First: get the non-scientific state prescribed books of the last three school years translated into Arabic and teach them through Arabic: History, Geography, Social-studies, etc. Having studied them in Arabic and having become familiar with the contemporary Arabic, the students will find it easier to comprehend other Arabic literature. Keeping in mind that the school subjects touch upon ideas, and deal with life, (rather than numbers), the student’s mind may begin to think, even if it is occasionally, in Arabic. And, if you can think in a language, you know that language.

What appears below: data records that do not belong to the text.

First-principles data

r2SCAN+rVV10 run on MgSnSe (Cmcm) finished: volume = 23 Å³/atom
r2SCAN+rVV10 run on TeS₅ (C2) finished: volume = 26 Å³/atom
r2SCAN+rVV10 run on CPN₃ (Cmcm) finished: volume = 11 Å³/atom
r²SCAN run on Zr3MoN5 (Cm) finished: volume = 12 Å³/atom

Task: estimate the r2SCAN result for Ti3V3Si2B (P-62m).
Answer: bulk modulus 163 GPa

Q: What does r2SCAN give for MoN3TcW3 (P3m1)?
A: The bulk modulus is 366 GPa.

Q: What does r2SCAN give for B2O6SrTi (P63/m)?
A: The bulk modulus is 120 GPa.

Q: What does r²SCAN+rVV10 give for KLaNaNbO5 (P4/nmm)?
A: The bulk modulus is 83 GPa.

Task: estimate the r2SCAN result for Hf3IrOs2 (P-3m1).
Answer: bulk modulus 225 GPa

Q: What does PBE give for Ag2Gd (I4/mmm)?
A: The bulk modulus is 68 GPa.

Q: What does r2SCAN give for beta-MoSi2 (P6222)?
A: The bulk modulus is 222 GPa.
As measured, MoSi2 (tetragonal, I4/mmm) has a bulk modulus of 193.5 GPa (about 96% dense, 6.041 g/cc).

Q: What does r2SCAN give for LuNbO6Sr2 double perovskite?
A: The bulk modulus is 154 GPa.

Second: make it obligatory on parents to subscribe (through the school), for at least 3 years, one or two Arabic socio-religious magazines, coming directly from the Arab world. It is impossible that the sole Arabic knowing person in a house will not browse through the magazines arriving at the table, month after month, for say three contracted years, after the child left school. Thus, the student remains in touch with the language until several years later, and is less likely to forget in short term what he learnt over a long spell. And, of course, even if he remains a border line Muslim in his later life, marginally committed to Islam, his encounter with the Qur’an and Sunnah, by way of five time Prayers and Friday sermons, will keep his Arabic alive. If the language is kept alive, it is bound to work on him, his mind, and spirit after he has been through his or her hectic youthful years and advance into more mature years. If you know Arabic, you may abandon the Qur’an. But the Qur’an will not abandon you: “A mercy from your Lord.”